A headline on the front page of my local paper caught my eye yesterday: SAN FRANCISCO’S ORIGINAL SIN. What’s it about? The Hetch Hetchy resevoir, which provides water to much of the San Francisco Bay Area and was built in the Yosemite Valley. Because in case you didn’t know, dams are evil, at least, they are if you’re an environmentalist.
The headline seemed to perfectly encapsulate what’s wrong with today’s environmental movement – its weird, quasi-religious overtones and its anti-people bias. According to the article…

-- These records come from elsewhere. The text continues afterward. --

Calculated properties

We ran PBEsol on scheelite strontium tungsten oxide(0 0 1) surface (I4_1/a, tetragonal) (11.8-Å-thick slab) and found that its ionization potential is 7.22 eV.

DFT results

1. amorphous InGaZnO4 with 6.9 OH per nm², surface Ga atom (bonded to 4 O, and to O of the adsorbate; 2.3 Å below the adsorbate-free surface's top heavy atom) beside intact adsorbed iPrOH, coverage 0.86 per nm²: r²SCAN ΔSCF on r²SCAN+rVV10 geometries (remark: its lab check passed, but had no case like this; one small patch, and a learned potential made the glass; the surface is metastable, as it has a lower form) binding energy offset of the gallium 2p3/2 photoemission peak from the substrate's own peak 0.53 eV, initial-state contribution to the Ga 2p3/2 core-level shift relative to the substrate peak 0.29 eV, Ga 2p3/2 core-level shift from the substrate line (final-state part only) 0.24 eV
2. bare GaN (10-10) substrate, surface Ga atom (bonded to 3 N; 0.3 Å below the surface's top heavy atom; one of 6 alike): HSE06 ΔSCF on r²SCAN+rVV10 geometries (remark: its lab check passed, but had no case like this) binding energy offset of the gallium 2p3/2 photoemission peak from the substrate's own peak 0.76 eV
According to transition-state theory on r2SCAN+rVV10, the reaction Mo(CO)6 → Mo(CO)5* + CO at a full inhibitor layer of benzotriazole (bound by benzotriazole + OH* → C6H4N3* + H2O; 2.1 per nm²) on amorphous SiO2 with 4.1 OH/nm² (1.45 nm² surface unit cell, gas-phase pressure of 10 Pa) (remark: not checked against measurements; one patch of a glass that a learned potential made; the slab has a lower form; with estimated vibrations) has a log10 of the rate constant of desorption of the gaseous product in s⁻¹ (250 °C) of 12.2 and a log10 of the reaction probability per collision (250 °C) of -11.5.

First-principles data

Compound & Symmetry & Theory & Result \\
\hline
red bronze KMo$_{3}$O$_{9}$ & C2/m & DFT (LDA) & net moment 0.00 μB/atom \\
full-Heusler Co$_{2}$VGa & - & DFT (LDA) & spin moment of Co 0.84 μB; spin moment of V 0.26 μB \\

{"compound": "aqueous cleavage of the Si-As bond of Si(OH)3-AsH2 (a cluster model of arsenic-doped silicon) by HF", "system": "3 additional explicit water molecules, 1 M etchant, associative mechanism", "method": "r2SCAN-D4/SMD//B3LYP-D4", "remark": "this method missed its lab check; in ωB97M-V/SMD it lies below a neighboring minimum, so is no barrier from that side", "ΔG‡ of TS3 (step with 2 H transfers) with respect to the separated reactants at 25 °C [kJ mol⁻¹]": 16.8}
{"compound": "H3O⁺-mediated hydrolysis of the Si–O bond of the SiO_xN_y model cluster Si(OSiH3)2(NH2)-OSiH3 in water", "system": "3 additional explicit water molecules, 1 M etchant, associative mechanism", "method": "ωB97M-V/C-PCM//B3LYP-D4", "remark": "this method missed its lab check; in ωB97M-V/SMD it lies below a neighboring minimum, so is no barrier from that side", "free energy of the H-transfer transition state TS3 relative to the isolated reactants at 25 °C [kJ mol⁻¹]": 15.1}
{"compound": "OH⁻-induced rupture of the Si–H bond of Si(OH)2F-H in aqueous media", "system": "3 additional explicit water molecules, 1 M etchant, associative mechanism", "method": "r2SCAN-D4/SMD//B3LYP-D4", "remark": "this method missed its lab check; in ωB97M-V/SMD it lies below a neighboring minimum, so is no barrier from that side", "free energy of the H-transfer transition state TS3 relative to the isolated reactants at 25 °C [kJ mol⁻¹]": -19.9}
{"compound": "wet-etch step in which aqueous H3O⁺ hydrolyzes the Si-C bond of a Si(OH)3-CH(SiH3)2 cluster representing SiC or SiCO", "system": "microsolvated by 3 additional H2O, c(etchant) = 1 mol/L, dissociative path", "method": "ωB97M-V/C-PCM//B3LYP-D4", "remark": "this method missed its lab check; no saddle was found, so a constrained structure stands in for it; probably too high, as the hydronium must stay beside the bond", "ΔG‡ for Si-O bond formation via TS3 measured from the separated reactants at 25 °C [kJ mol⁻¹]": 129.9}
{"compound": "the aqueous cleavage of the B-N bond of B(OH)2-NHBH2 (a cluster model of boron nitride) by water (helped by H3PO4)", "system": "3 further explicit waters, etchant at 1 mol/L, associative path", "method": "ωB97M-V/C-PCM//B3LYP-D4", "remark": "this method missed its lab check; in ωB97M-V/SMD it lies below a neighboring minimum, so is no barrier from that side", "ΔG(TS3, B–N cleavage) vs. separated reactants at 25 °C [kJ mol⁻¹]": 56.9}
{"compound": "the aqueous cleavage of the Si-O bond of SiH3-OSiH3 (a cluster model of hydrogen silsesquioxane) by HF", "system": "3 further explicit waters, etchant at 1 mol/L, associative path", "method": "ωB97M-V/SMD//B3LYP-D4", "remark": "this method missed its lab check; no saddle was found, so a constrained structure stands in for it", "ΔG(TS3, Si–O cleavage) vs. separated reactants at 25 °C [kJ mol⁻¹]": 26.1}
{"compound": "the aqueous cleavage of the Si-N bond of Si(NH2)F2-NH2 (a cluster model of silicon nitride) by F⁻", "system": "3 further explicit waters, etchant at 1 mol/L, associative path", "method": "ωB97M-V/C-PCM//B3LYP-D4", "remark": "this method missed its lab check; in ωB97M-V/SMD it lies below a neighboring minimum, so is no barrier from that side", "ΔG‡ of TS3 (step with 2 H transfers) with respect to the separated reactants at 25 °C [kJ mol⁻¹]": 22.6}
{"compound": "cleavage of the Ga–As bond by H3PO4 in water for the Ga(OH)2(H2O)-AsH2 cluster model of GaAs", "system": "no further explicit waters, etchant at 1 mol/L, a path on which the metal first binds the new group", "method": "r2SCAN-D4/SMD//B3LYP-D4", "remark": "this method missed its lab check; no saddle was found, so a constrained structure stands in for it; includes the metal's uptake of water; the metal may hold too few waters", "ΔG(TS3, Ga–As cleavage) vs. separated reactants at 25 °C [kJ mol⁻¹]": -10.1}
{"compound": "cleavage of the Si–Si bond in the Si cluster model Si(SiH3)F2-SiH3 by NH3 in water", "system": "3 additional explicit water molecules, 1 M etchant, associative mechanism", "method": "ωB97M-V/C-PCM//B3LYP-D4", "remark": "this method missed its lab check; in ωB97M-V/SMD it lies below a neighboring minimum, so is no barrier from that side", "ΔG‡ of TS3 (step with 2 H transfers) with respect to the separated reactants at 25 °C [kJ mol⁻¹]": 87.1}
{"compound": "cleavage of the Si–Si bond in the Si cluster model SiH2F-SiH3 by aqueous OH⁻", "system": "3 additional explicit water molecules, 1 M etchant, associative mechanism", "method": "ωB97M-V/C-PCM//B3LYP-D4", "remark": "this method missed its lab check; in ωB97M-V/SMD it lies below a neighboring minimum, so is no barrier from that side", "free energy of the H-transfer transition state TS3 relative to the isolated reactants at 25 °C [kJ mol⁻¹]": -17.9}
{"compound": "cleavage of the Ga–As bond by HF in water for the GaCl2(H2O)-AsH2 cluster model of GaAs", "system": "with 3 extra explicit water molecules and 1 M etchant, route where the new group first attaches to the metal", "method": "r2SCAN-D4/SMD//B3LYP-D4", "remark": "this method missed its lab check; in ωB97M-V/SMD it lies below a neighboring minimum, so is no barrier from that side; includes the metal's uptake of water; the metal may hold too few waters", "ΔG(TS3, Ga–As cleavage) vs. separated reactants at 25 °C [kJ mol⁻¹]": 5.6}
{"compound": "scission of the Si-N bond of SiF3-NHSiH3 (a Si3N4 model cluster) by OH⁻ in aqueous solution", "system": "3 additional explicit water molecules, 1 M etchant, associative mechanism", "method": "LC-ωPBE-D3(BJ)/SMD//B3LYP-D4", "remark": "this method missed its lab check; in ωB97M-V/SMD it lies below a neighboring minimum, so is no barrier from that side", "free energy of the H-transfer transition state TS3 relative to the isolated reactants at 25 °C [kJ mol⁻¹]": -22.8}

…a ballot initiative called the Water Sustainability and Environmental Restoration Planning Act of 2012 would ask San Franciscans to consider what restoring Hetch Hetchy might take, and whether the sacrifice would be worth the cost.
Questions:
- What the heck do these anti-dam advocates think people are supposed to drink if their water supply goes away? Oh, I know, they believe we can all build catchment systems and cut back on our consumption, and conserve and suffer, beating our clothing on dry rocks and only flushing our toilets once a day. To which I say, if you like the primitive lifestyle so much, then go live it and stop bothering the rest of us.
- The dam was built roughly a hundred years ago, and a new ecosystem has grown around it. If you destroy the dam, what happens to that ecosystem? Why is the ecosystem of the past more valuable than today’s ecosystem? Utah used to be underwater – should we try to restore that?
- San Francisco isn’t the only population that drinks from the Hetch Hetchy – do they really get to decide what happens to it?